Take a picture of a robot from last year (profile view) holding a tetra in the air and solve for the reactions at each one of the tires, or prove that it wont fall over. all you will need is the dimensions of the robot, the weight of the robot, weight of a tetra, and the angle of the arm (which can be done by trig). Take the photo into photoshop (or equivolent software) draw dimention lines on the picture and put that at the top of the page above the solution. Your professor will be impressed.

I’ve selected a problem very similar to this. Thanks for the idea. I had thought of it before, but to hear someone else mention it makes me think it is indeed a good selection.

For Ken, would you mind explaining why that is true? I don’t intend to use that example in my report, but it seems interesting nonetheless.

I have a feeling it has something to do with this: when you move the blue box out (away), you are only increasing the reaction forces where the red bars meet the black piece.

As to the problem Ken presented:
I haven’t taken statics, so I don’t know nothin’ 'bout these “reaction forces” sanddrag talks of. But, I think I have an idea. The only torque that the red bars see is at the pivot between it and the black piece. Moving the blue box doesn’t change this torque.
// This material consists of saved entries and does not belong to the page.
Ga 12.81 -12.915 2.628
Ga 4.752 -10.108 2.601
Ga 14.351 -10.114 2.602
Ga 3.184 -7.351 2.604
Ga 6.352 -7.337 2.6
Ga 9.553 -7.337 2.581
Ga 12.749 -7.345 2.599
Ga 1.598 -4.595 2.597
Ga 4.773 -4.593 2.599
Ga 7.958 -4.597 2.592
Ga 11.138 -4.611 2.587
Ga 6.38 -1.86 2.602
Ga 3.176 -1.849 2.601
Ga 9.584 -12.94 2.653
Ga 7.884 -10.069 2.656
Ga 11.227 -10.102 2.658
N 14.291 -15.642 4.539
N 6.372 -12.855 4.521
N 4.769 -10.109 4.549
N 9.552 -7.376 4.521
N 12.74 -7.352 4.548
N 7.952 -4.603 4.543
N 11.121 -4.625 4.538
N 9.559 -12.868 4.566
N 12.744 -12.881 4.563
N 1.6 -10.115 4.551
N 7.954 -10.111 4.568
N 11.154 -10.113 4.572
N 3.19 -7.352 4.561
N 6.367 -7.356 4.553
N 1.608 -4.593 4.556
N 4.776 -4.598 4.558
Ga 12.718 -14.72 5.199
Ga 7.958 -11.954 5.189
Ga 11.158 -11.955 5.201
Ga 4.772 -11.945 5.182
Ga 3.182 -9.188 5.196
Ga 6.353 -9.194 5.19
Ga 9.554 -9.198 5.193
Ga 12.75 -9.183 5.205
Ga 11.14 -6.455 5.181
Ga 1.599 -6.432 5.181
Ga 4.778 -6.434 5.189
Ga 7.967 -6.439 5.168
Ga 6.366 -3.687 5.195
Ga 9.54 -3.691 5.182
N 12.734 -14.712 7.148
N 7.962 -11.955 7.132
N 11.151 -11.947 7.144
N 6.371 -9.209 7.132
N 9.558 -9.195 7.138
N 7.984 -6.433 7.117
N 11.153 -6.436 7.131
N 3.182 -9.171 7.163
N 1.58 -6.436 7.158
N 4.791 -6.44 7.164
Ga -0.043 -7.381 7.702
Ga 6.415 -7.375 7.715
Ga 9.559 -12.861 7.769
Ga 12.736 -12.871 7.783
Ga 1.592 -10.108 7.777
Ga 4.773 -10.105 7.78
Ga 7.969 -10.121 7.766
Ga 11.152 -10.11 7.78
Ga 9.569 -7.356 7.766
Ga 3.187 -7.335 7.777
N 4.769 -10.083 9.737
N 7.988 -10.137 9.716
N 11.158 -10.109 9.735
N 6.532 -7.443 9.669
N 9.595 -7.359 9.715
N 3.186 -7.302 9.79
Ga 9.561 -9.193 10.349
Ga 11.156 -11.949 10.355
Ga 6.41 -9.262 10.37
Ga 3.176 -9.192 10.4
N 11.138 -11.973 12.307
N 6.376 -9.213 12.318
N 9.534 -9.189 12.302
Ga 7.962 -10.134 12.957

A periodic cell (Ga78N78Rh, charge +3), relaxed in HSE06:
157
Lattice="11.1438 -2.7574 5.1846 -1.592 -8.2721 10.3692 6.3679 -5.5148 -10.3692" pbc="T T T"
N 7.961 -6.434 -8.425
Ga 6.355 -7.363 -7.778
N 6.366 -7.355 -5.825
N 12.726 -7.363 -5.82
N 9.547 -7.348 -5.812
N 4.778 -4.599 -5.827
Ga 6.398 -9.188 -5.177
Ga 9.559 -9.187 -5.18
Ga 4.781 -6.43 -5.185
Ga 7.948 -6.425 -5.201
Ga 11.147 -6.444 -5.18
N 7.942 -6.41 -3.253
N 6.381 -9.194 -3.204
N 9.552 -9.173 -3.196
N 12.727 -9.2 -3.205
N 15.918 -9.191 -3.234
N 4.782 -6.434 -3.232
N 11.163 -6.422 -3.241
N 3.19 -3.671 -3.231
N 6.362 -3.667 -3.238
Ga 9.548 -7.288 -2.67
Ga 4.783 -10.116 -2.591
Ga 7.969 -10.114 -2.608
Ga 11.138 -10.113 -2.609
Ga 14.333 -10.115 -2.595
Ga 12.74 -7.352 -2.591
Ga 15.908 -7.359 -2.592
Ga 6.371 -7.344 -2.593
Ga 4.78 -4.593 -2.593
Ga 7.951 -4.576 -2.599
N 6.194 -12.967 -0.712
N 9.548 -7.156 -0.71
N 11.163 -4.567 -0.653
N 4.784 -10.115 -0.636
N 8.005 -10.138 -0.572
N 11.095 -10.136 -0.573
N 14.318 -10.117 -0.636
N 3.19 -7.353 -0.633
N 6.378 -7.359 -0.634
N 12.731 -7.364 -0.635
N 4.776 -4.593 -0.639
N 7.944 -4.55 -0.646
N 3.182 -1.824 -0.633
Ga 7.679 -12.109 -0.134
Ga 11.422 -12.105 -0.134
Ga 9.551 -8.871 -0.133
Ga 4.683 -11.948 -0.004
Ga 14.42 -11.944 -0.001
Ga 3.18 -9.183 0.003
Ga 6.343 -9.176 0.037
Ga 12.762 -9.18 0.035
Ga 4.774 -6.428 0.008
Ga 7.911 -6.356 -0.001
Ga 11.195 -6.367 -0.007
Ga 14.338 -6.434 0.001
Ga 3.188 -3.68 0.006
Ga 6.351 -3.66 0.002
Ga 9.563 -3.682 -0.007
Ga 1.545 -1 -0.003
Rh 9.55 -11.029 0.709
N 4.775 -11.944 1.94
N 8.012 -11.918 1.897
N 11.09 -11.915 1.899
N 14.327 -11.944 1.948
N 9.552 -9.257 1.9
N 11.145 -6.451 1.939
N 7.957 -6.443 1.946
N 9.546 -3.683 1.947
N 9.547 -14.73 1.972
N 3.176 -9.189 1.95
N 6.343 -9.18 1.972
N 12.76 -9.18 1.97
N 1.6 -6.431 1.969
N 4.773 -6.43 1.961
N 3.185 -3.678 1.959
N 6.364 -3.683 1.954
Ga 6.318 -12.892 2.588
Ga 12.78 -12.894 2.592
Ga 4.746 -10.109 2.602
Ga 14.354 -10.106 2.606
Ga 3.185 -7.353 2.604
Ga 6.352 -7.335 2.608
Ga 9.552 -7.31 2.589
Ga 12.754 -7.335 2.604
Ga 1.598 -4.597 2.602
Ga 4.772 -4.596 2.603
Ga 7.955 -4.59 2.594
Ga 11.132 -4.603 2.586
Ga 3.17 -1.859 2.607
Ga 6.371 -1.862 2.604
Ga 9.552 -12.956 2.664
Ga 7.88 -10.066 2.664
Ga 11.225 -10.064 2.669
N 14.28 -15.635 4.534
N 6.375 -12.854 4.516
N 12.727 -12.863 4.524
N 1.601 -10.115 4.549
N 4.768 -10.11 4.548
N 9.551 -7.381 4.518
N 12.741 -7.352 4.549
N 7.95 -4.602 4.544
N 11.109 -4.634 4.536
N 9.557 -12.866 4.566
N 7.959 -10.114 4.566
N 11.155 -10.106 4.572
N 3.19 -7.353 4.565
N 6.369 -7.357 4.559
N 1.611 -4.594 4.563
N 4.776 -4.598 4.564
Ga 12.709 -14.709 5.186
Ga 7.956 -11.954 5.196
Ga 4.77 -11.945 5.182
Ga 11.152 -11.946 5.204
Ga 3.181 -9.19 5.194
Ga 6.352 -9.197 5.188
Ga 9.553 -9.196 5.203
Ga 12.757 -9.181 5.211
Ga 11.14 -6.46 5.185
Ga 1.599 -6.431 5.184
Ga 4.779 -6.435 5.188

I think that the ratio of the forces between each individual red bar and the L will change, but I have a feeling that the net torque that both bars see will remain constant.

when you move the box to the right the twist on the frame increases - the frame wants to deform on both sides of the red arms, but the torque required to lift the L shape platform up and down remains constant

the reason its counter-intuitive is this: if you used a straight arm, then the further to the right you moved the box, the further it would move up and down (in feet) per degree of arm rotation, and therefore the torque required to move it changes

but with the double arms the box moves the same vertical distance no matter where you place it on the L shape, so the torque is the same.
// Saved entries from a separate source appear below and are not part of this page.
Relaxed surfaces of Zr5Se8 (Cm)

Miller indices refer to the conventional cell with roughly a = 26.4 Å, b = 3.8 Å, c = 6.5 Å, beta = 93.4°. A slab's termination, or an adsorbate's site, needn't be the most stable one. Unless it was free, the lattice is the bulk crystal's, which may come from another functional.

A (100) slab with N added as an adsorbate (1 N, 16 Se and 10 Zr atoms), relaxed in RPBE with the first 14 atoms held:
27
Lattice="3.7319 6.4603 0 -3.7319 6.4603 0 0 0 24.7194" pbc="T T F"
Se 0 0.111 6.194
Se 0 6.571 6.194
Se -1.866 3.264 6.259
Se 1.866 3.264 6.259
Zr -1.866 5.48 7.778
Zr 1.866 5.48 7.778
Zr 0 2.226 7.953
Zr 0 8.686 7.953
Se -1.866 3.46 9.639
Se 1.866 3.46 9.639
Se 0 6.385 9.633
Se 0 12.845 9.633
Zr -1.866 7.713 10.971
Zr 1.866 7.713 10.971
Se -0.025 2.333 12.759
Se 0.025 8.793 12.759
Se -1.866 5.586 12.872
Se 1.866 5.761 12.965
Zr 1.866 3.564 14.444
Zr -1.866 3.442 14.517
Zr -3.563 6.739 14.765
Zr -0.169 6.739 14.765
N -1.866 8.027 15.128
Se 0.059 4.397 16.15
Se 1.866 7.792 16.216
Se -0.059 10.857 16.15
Se -1.866 7.227 16.862

A (100) slab with N added as an adsorbate (1 N, 16 Se and 10 Zr atoms), relaxed in RPBE with the first 14 atoms held:
27
Lattice="3.7319 6.4603 0 -3.7319 6.4603 0 0 0 24.7194" pbc="T T F"
Se 0 0.111 6.194
Se 0 6.571 6.194
Se -1.866 3.264 6.259
Se 1.866 3.264 6.259
Zr -1.866 5.48 7.778
Zr 1.866 5.48 7.778
Zr 0 2.226 7.953
Zr 0 8.686 7.953
Se -1.866 3.46 9.639
Se 1.866 3.46 9.639
Se 0 6.385 9.633
Se 0 12.845 9.633
Zr -1.866 7.713 10.971
Zr 1.866 7.713 10.971
Se 0 2.452 12.34
Se 0 9.144 12.716
Se -1.919 6.063 13.446
Se 1.919 6.063 13.446
Zr 0 7.522 14.721
N 0 3.402 14.777
Zr 0 1.34 14.905
Zr -1.648 4.316 15.51
Zr 1.648 4.316 15.51
Se -1.699 8.389 16.597
Se 1.699 8.389 16.597
Se 0 11.956 16.758
Se 0 5.534 17.083

A (100) slab (16 Se and 10 Zr atoms), relaxed in RPBE with the first 14 atoms held:
26
Lattice="3.7319 6.4603 0 -3.7319 6.4603 0 0 0 24.7194" pbc="T T F"
Se 0 0.111 6.194
Se 0 6.571 6.194
Se -1.866 3.264 6.259
Se 1.866 3.264 6.259
Zr -1.866 5.48 7.778
Zr 1.866 5.48 7.778
Zr 0 2.226 7.953
Zr 0 8.686 7.953
Se -1.866 3.46 9.639
Se 1.866 3.46 9.639
Se 0 6.385 9.633
Se 0 12.845 9.633
Zr -1.866 7.713 10.971
Zr 1.866 7.713 10.971
Se 0 2.424 12.744
Se 0 8.89 12.743
Se -1.865 5.596 12.789
Se 1.865 5.596 12.789
Zr 0 0.246 14.487
Zr -1.864 3.489 14.522
Zr 1.864 3.489 14.522
Zr 0 6.709 14.485
Se 0 4.56 16.13
Se -1.866 7.787 16.102
Se 1.866 7.787 16.102
Se 0 11.017 16.131

A (100) slab with H added as an adsorbate (1 H, 16 Se and 10 Zr atoms), relaxed in RPBE with the first 14 atoms held:
27
Lattice="3.7319 6.4603 0 -3.7319 6.4603 0 0 0 24.7194" pbc="T T F"
Se 0 4.546 6.197
Se -1.866 7.75 6.236
Se 1.866 7.75 6.236
Se 0 11.007 6.197
Zr -1.866 3.463 7.796
Zr 1.866 3.463 7.796
Zr 0 0.229 7.87
Zr 0 6.689 7.87
Se 0 2.437 9.578
Se -1.866 5.548 9.558
Se 1.866 5.548 9.558
Se 0 8.897 9.578
Zr -1.866 7.713 11.248
Zr 1.866 7.713 11.248
Se -0.015 6.348 12.647
Se 0.015 12.808 12.647
Se -1.866 3.417 12.682
Se 1.866 3.348 12.846
Zr -0.116 2.101 14.362
Zr 0.116 8.561 14.362
Zr -1.866 5.389 14.522
Zr 1.866 5.585 14.477
Se -1.866 9.685 15.952
Se 0.011 0.038 16.144
Se -0.011 6.499 16.144
Se 1.866 9.682 16.102
H -1.866 9.578 17.438

A (100) slab with H added as an adsorbate (1 H, 16 Se and 10 Zr atoms), relaxed in RPBE with the first 14 atoms held:
27
Lattice="3.7319 6.4603 0 -3.7319 6.4603 0 0 0 24.7194" pbc="T T F"
Se 0 4.546 6.197
Se -1.866 7.75 6.236
Se 1.866 7.75 6.236
Se 0 11.007 6.197
Zr -1.866 3.463 7.796
Zr 1.866 3.463 7.796
Zr 0 0.229 7.87
Zr 0 6.689 7.87
Se 0 2.437 9.578
Se -1.866 5.548 9.558
Se 1.866 5.548 9.558
Se 0 8.897 9.578
Zr -1.866 7.713 11.248
Zr 1.866 7.713 11.248
Se -1.859 3.398 12.718
Se -0.011 6.379 12.677
Se 0.01 12.85 12.674
Se 1.878 3.374 12.776
Zr -0.014 2.164 14.381
Zr 0.039 8.595 14.399
Zr 1.866 5.497 14.507
Zr -1.886 5.412 14.552
Se -0.008 6.498 16.134
Se 1.862 9.69 16.112
Se -0.003 0.036 16.158
Se -1.72 9.78 16.229
H 0.613 2.584 16.39

A (100) slab (8 Se and 5 Zr atoms), relaxed in r2SCAN with the first 6 atoms held:
13
Lattice="3.7319 0 0 0 6.4603 0 0 0 24.6808" pbc="T T F"
Se 0 4.525 6.233
Se 1.866 1.294 6.259
Zr 0 0.212 7.836
Zr 1.866 3.457 7.813
Se 0 2.398 9.541
Se 1.866 5.569 9.512
Zr 1.866 1.259 11.249
Se 1.866 3.438 12.616
Se 0 6.409 12.597
Zr 0 2.223 14.28
Zr 1.866 5.489 14.421
Se 1.866 3.276 15.932
Se 0 0.101 15.986

A (100) slab with H added as an adsorbate (1 H, 16 Se and 10 Zr atoms), relaxed in r2SCAN with the first 12 atoms held:
27
Lattice="3.7319 6.4603 0 -3.7319 6.4603 0 0 0 24.6808" pbc="T T F"
Se 0 4.525 6.233
Se 0 10.985 6.233
Se -1.866 7.755 6.259
Se 1.866 7.755 6.259
Zr 0 0.212 7.836
Zr -1.866 3.457 7.813
Zr 1.866 3.457 7.813
Zr 0 6.673 7.836
Se 0 2.398 9.541
Se -1.866 5.569 9.512
Se 1.866 5.569 9.512
Se 0 8.858 9.541
Zr 1.683 7.65 11.212
Zr -1.707 7.71 11.19
Se -1.891 3.374 12.621
Se 0.01 12.898 12.553
Se -0.053 6.28 12.655
Se 1.842 3.317 12.793
Zr -0.156 2.087 14.325
Zr 0.1 8.547 14.291
Zr -1.914 5.357 14.445
Zr 1.869 5.582 14.389
Se 1.847 3.217 15.86
Se 0 0.029 16.043
Se -0.039 6.457 16.037
Se 1.838 9.671 16.015
H -1.901 9.582 17.328

A (100) slab with H added as an adsorbate (1 H, 16 Se and 10 Zr atoms), relaxed in r2SCAN with the first 12 atoms held:
27
Lattice="3.7319 6.4603 0 -3.7319 6.4603 0 0 0 24.6808" pbc="T T F"
Se 0 4.525 6.233
Se 0 10.985 6.233
Se -1.866 7.755 6.259
Se 1.866 7.755 6.259
Zr 0 0.212 7.836
Zr -1.866 3.457 7.813
Zr 1.866 3.457 7.813
Zr 0 6.673 7.836
Se 0 2.398 9.541
Se -1.866 5.569 9.512
Se 1.866 5.569 9.512
Se 0 8.858 9.541
Zr -1.711 7.684 11.212
Zr 1.718 7.711 11.222
Se -0.006 0.011 12.551
Se 1.867 3.386 12.636
Se -1.874 3.382 12.692
Se 0.021 6.325 12.665
Zr 0.011 2.169 14.304
Zr -0.028 8.616 14.312
Zr 1.942 5.426 14.447
Zr -1.909 5.505 14.404
Se 0.006 0.063 16.045
Se 1.864 3.248 15.98
Se 0.011 6.484 15.984
Se 1.745 9.778 16.082
H -0.601 2.583 16.292

A (100) slab with H added as an adsorbate (1 H, 16 Se and 10 Zr atoms), relaxed in r2SCAN with the first 12 atoms held:
27
Lattice="3.7319 6.4603 0 -3.7319 6.4603 0 0 0 24.6808" pbc="T T F"
Se 0 4.525 6.233
Se 0 10.985 6.233
Se -1.866 7.755 6.259
Se 1.866 7.755 6.259
Zr 0 0.212 7.836
Zr -1.866 3.457 7.813
Zr 1.866 3.457 7.813
Zr 0 6.673 7.836
Se 0 2.398 9.541
Se -1.866 5.569 9.512
Se 1.866 5.569 9.512
Se 0 8.858 9.541
Zr -1.866 7.702 11.044
Zr 1.866 7.74 11.108
Se 0.015 6.458 12.641
Se 3.717 6.458 12.641
Se -1.866 3.34 12.723
Se 1.866 3.372 12.656
Zr 0.085 2.185 14.42
H -1.866 7.603 14.388
Zr -0.085 8.645 14.42
Zr 1.866 5.362 14.497
Zr -1.866 5.514 14.487
Se -1.866 3.237 16.004
Se 1.866 3.302 16.123
Se 0.048 6.481 16.081
Se 3.684 6.481 16.081

A (100) slab with OH added as an adsorbate (1 H, 1 O, 16 Se and 10 Zr atoms), relaxed in RPBE with the first 14 atoms held:
28
Lattice="3.7319 6.4603 0 -3.7319 6.4603 0 0 0 24.7194" pbc="T T F"
Se 0 0.111 6.194
Se 0 6.571 6.194
Se -1.866 3.264 6.259
Se 1.866 3.264 6.259
Zr -1.866 5.48 7.778
Zr 1.866 5.48 7.778
Zr 0 2.226 7.953
Zr 0 8.686 7.953
Se -1.866 3.46 9.639
Se 1.866 3.46 9.639
Se 0 6.385 9.633
Se 0 12.845 9.633
Zr -1.866 7.713 10.971
Zr 1.866 7.713 10.971
Se 0 8.913 12.636
Se 0 2.225 12.833
Se -2.023 5.683 12.893
Se 2.023 5.683 12.893
Zr 0 6.685 14.318
Zr -1.836 3.476 14.363
Zr 1.836 3.476 14.363
Zr 0 0.206 15.45
Se 0 4.555 15.996
Se -1.587 7.94 16.091
Se 1.587 7.94 16.091
Se 0 10.64 16.097
O 0 0.129 17.457
H 0 0.909 18.035

A (100) slab with OH added as an adsorbate (1 H, 1 O, 16 Se and 10 Zr atoms), relaxed in RPBE with the first 14 atoms held:
28
Lattice="3.7319 6.4603 0 -3.7319 6.4603 0 0 0 24.7194" pbc="T T F"
Se 0 4.546 6.197
Se -1.866 7.75 6.236
Se 1.866 7.75 6.236
Se 0 11.007 6.197
Zr -1.866 3.463 7.796
Zr 1.866 3.463 7.796
Zr 0 0.229 7.87
Zr 0 6.689 7.87
Se 0 2.437 9.578
Se -1.866 5.548 9.558
Se 1.866 5.548 9.558
Se 0 8.897 9.578
Zr -1.866 7.713 11.248
Zr 1.866 7.713 11.248
Se 0 6.426 12.746
Se -0.001 12.905 12.732
Se -1.839 3.324 12.792
Se 1.839 3.325 12.791
Zr -0.001 8.721 14.396
Zr -1.947 5.355 14.485
Zr 1.946 5.355 14.486
Se -0.001 6.477 16.06
Se -1.636 9.83 16.338
Se 1.637 9.829 16.338
Se 0 12.717 16.335
Zr -0.001 2.204 17.156
O 0.008 2.179 19.095
H -0.075 2.727 19.885

A (100) slab with OH added as an adsorbate (1 H, 1 O, 16 Se and 10 Zr atoms), relaxed in RPBE with the first 14 atoms held:
28
Lattice="3.7319 6.4603 0 -3.7319 6.4603 0 0 0 24.7194" pbc="T T F"
Se 0 4.546 6.197
Se -1.866 7.75 6.236
Se 1.866 7.75 6.236
Se 0 11.007 6.197
Zr -1.866 3.463 7.796
Zr 1.866 3.463 7.796
Zr 0 0.229 7.87
Zr 0 6.689 7.87
Se 0 2.437 9.578
Se -1.866 5.548 9.558
Se 1.866 5.548 9.558
Se 0 8.897 9.578
Zr -1.866 7.713 11.248
Zr 1.866 7.713 11.248
Se 0.028 6.398 12.739
Se -0.027 12.858 12.739
Se 1.868 3.356 12.807
Se -1.866 3.347 12.852
Zr -0.024 2.152 14.576
Zr 0.026 8.61 14.58
Zr -1.864 5.293 14.73
Zr 1.864 5.314 14.725
O -1.865 7.486 14.754
H -1.868 7.546 15.744
Se 1.867 9.583 16.3
Se 1.866 3.316 16.373
Se 0.127 6.335 16.36
Se 3.605 6.334 16.357

A (100) slab with OH added as an adsorbate (1 H, 1 O, 16 Se and 10 Zr atoms), relaxed in RPBE with the first 14 atoms held:
28
Lattice="3.7319 6.4603 0 -3.7319 6.4603 0 0 0 24.7194" pbc="T T F"
Se 0 4.546 6.197
Se -1.866 7.75 6.236
Se 1.866 7.75 6.236
Se 0 11.007 6.197
Zr -1.866 3.463 7.796
Zr 1.866 3.463 7.796
Zr 0 0.229 7.87
Zr 0 6.689 7.87
Se 0 2.437 9.578
Se -1.866 5.548 9.558
Se 1.866 5.548 9.558
Se 0 8.897 9.578
Zr -1.866 7.713 11.248
Zr 1.866 7.713 11.248
Se -1.872 3.383 12.789
Se 1.865 3.389 12.803
Se 0.035 6.48 12.775
Se 3.697 6.48 12.774
Zr 0.065 2.217 14.449
Zr -1.865 5.571 14.471
Zr -0.076 8.671 14.457
Se -1.872 3.323 16.079
Se -3.563 6.66 16.307
Se -0.21 6.672 16.331
Se -1.878 9.521 16.329
Zr 1.858 5.459 17.176
O 1.831 5.433 19.117
H 2.273 5.794 19.896

A (100) slab with N added as an adsorbate (1 N, 16 Se and 10 Zr atoms), relaxed in r2SCAN with the first 14 atoms held:
27
Lattice="3.7319 6.4603 0 -3.7319 6.4603 0 0 0 24.6808" pbc="T T F"
Se 0 0.114 6.228
Se 0 6.574 6.228
Se -1.866 3.284 6.288
Se 1.866 3.284 6.288
Zr -1.866 5.499 7.791
Zr 1.866 5.499 7.791
Zr 0 2.232 7.941
Zr 0 8.693 7.941
Se -1.866 3.455 9.609
Se 1.866 3.455 9.609
Se 0 6.402 9.617
Se 0 12.863 9.617
Zr -1.866 7.72 10.933
Zr 1.866 7.72 10.933
Se -0.029 2.334 12.682
Se 0.028 8.794 12.682
Se -1.866 5.59 12.784
Se 1.866 5.76 12.881
Zr 1.866 3.548 14.315
Zr -1.866 3.451 14.404
Zr -3.56 6.742 14.651
Zr -0.173 6.741 14.651
N -1.866 8.019 14.994
Se 0.063 4.402 15.993
Se -0.063 10.863 15.993
Se 1.865 7.794 16.057
Se -1.866 7.242 16.715

A (100) slab with N added as an adsorbate (1 N, 16 Se and 10 Zr atoms), relaxed in r2SCAN with the first 14 atoms held:
27
Lattice="3.7319 6.4603 0 -3.7319 6.4603 0 0 0 24.6808" pbc="T T F"
Se 0 0.114 6.228
Se 0 6.574 6.228
Se -1.866 3.284 6.288
Se 1.866 3.284 6.288
Zr -1.866 5.499 7.791
Zr 1.866 5.499 7.791
Zr 0 2.232 7.941
Zr 0 8.693 7.941
Se -1.866 3.455 9.609
Se 1.866 3.455 9.609
Se 0 6.402 9.617
Se 0 12.863 9.617
Zr -1.866 7.72 10.933
Zr 1.866 7.72 10.933
Se 0 2.466 12.252
Se 0 9.178 12.67
Se -1.908 6.067 13.307
Se 1.908 6.067 13.307
N 0 3.382 14.649
Zr 0 7.507 14.607
Zr 0 1.324 14.754
Zr -1.65 4.296 15.325
Zr 1.65 4.296 15.325
Se -1.708 8.392 16.42
Se 1.708 8.392 16.42
Se 0 11.937 16.535
Se 0 5.543 16.853

A (100) slab with N added as an adsorbate (1 N, 16 Se and 10 Zr atoms), relaxed in r2SCAN with the first 12 atoms held:
27
Lattice="3.7319 6.4603 0 -3.7319 6.4603 0 0 0 24.6808" pbc="T T F"
Se 0 4.525 6.233
Se 0 10.985 6.233
Se -1.866 7.755 6.259
Se 1.866 7.755 6.259
Zr 0 0.212 7.836
Zr -1.866 3.457 7.813
Zr 1.866 3.457 7.813
Zr 0 6.673 7.836
Se 0 2.398 9.541
Se -1.866 5.569 9.512
Se 1.866 5.569 9.512
Se 0 8.858 9.541
Zr -1.866 7.764 11.099
Zr 1.866 7.597 11.734
Se -3.488 6.236 12.508
Se -0.244 6.236 12.508
Se -1.866 3.577 12.551
Se 1.866 3.326 12.719
N 1.866 7.524 13.842
Zr -0.104 2.116 14.344
Zr 0.104 8.576 14.344
Zr 1.866 5.522 14.456
Zr -1.866 5.335 14.624
Se -1.866 9.645 15.979
Se -1.866 3.229 16.116
Se -3.7 6.439 16.101
Se -0.032 6.439 16.101

A (100) slab (16 Se and 10 Zr atoms), relaxed in r2SCAN with the first 14 atoms held:
26
Lattice="3.7319 6.4603 0 -3.7319 6.4603 0 0 0 24.6808" pbc="T T F"
Se 0 0.114 6.228
Se 0 6.574 6.228
Se -1.866 3.284 6.288
Se 1.866 3.284 6.288
Zr -1.866 5.499 7.791
Zr 1.866 5.499 7.791
Zr 0 2.232 7.941
Zr 0 8.693 7.941
Se -1.866 3.455 9.609
Se 1.866 3.455 9.609
Se 0 6.402 9.617
Se 0 12.863 9.617
Zr -1.866 7.72 10.933
Zr 1.866 7.72 10.933
Se -0.001 2.379 12.671
Se -1.866 5.563 12.698
Se 1.866 5.561 12.697
Se 0 8.839 12.671
Zr 0 0.195 14.379
Zr -1.866 3.444 14.391
Zr 1.866 3.443 14.39
Zr -0.001 6.654 14.379
Se -1.866 7.744 15.949
Se 1.865 7.745 15.948
Se -0.001 4.508 15.974
Se 0 10.969 15.974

This is what I figured out the day after the 2002 kickoff. Our robot lifted the goals completely off the ground that year. My calculations showed that with a 4 bar linkage, the distance from the pivot became irrelevant as to how much torque was needed to lift the goals (the distance only changed the amount of compression and tension in the upper and lower arms). These calculations convinced our team to make the lifting robot - and it turned out to be not that difficult to do.

See, this is what an engineering education does for you. Without knowing statics, we probably wouldn’t have attempted the lifting robot. That or we might have attempted and failed. It turned out pretty good for us that year. It was also a great message to our students to show how an education can help you solve difficult problems.

the Fairport team used the concept for the 1999 game, lifting the ‘floppies’ 8 feet in the air. We had a basket attached with four arms, like the drawing, and a geared down van door motor supplying the torque.

Lots of teams had a difficult time lifting their floppies in the air that year. Our bot (Floppy Joe) could raise and lower a full basket in about 2 seconds, all day long.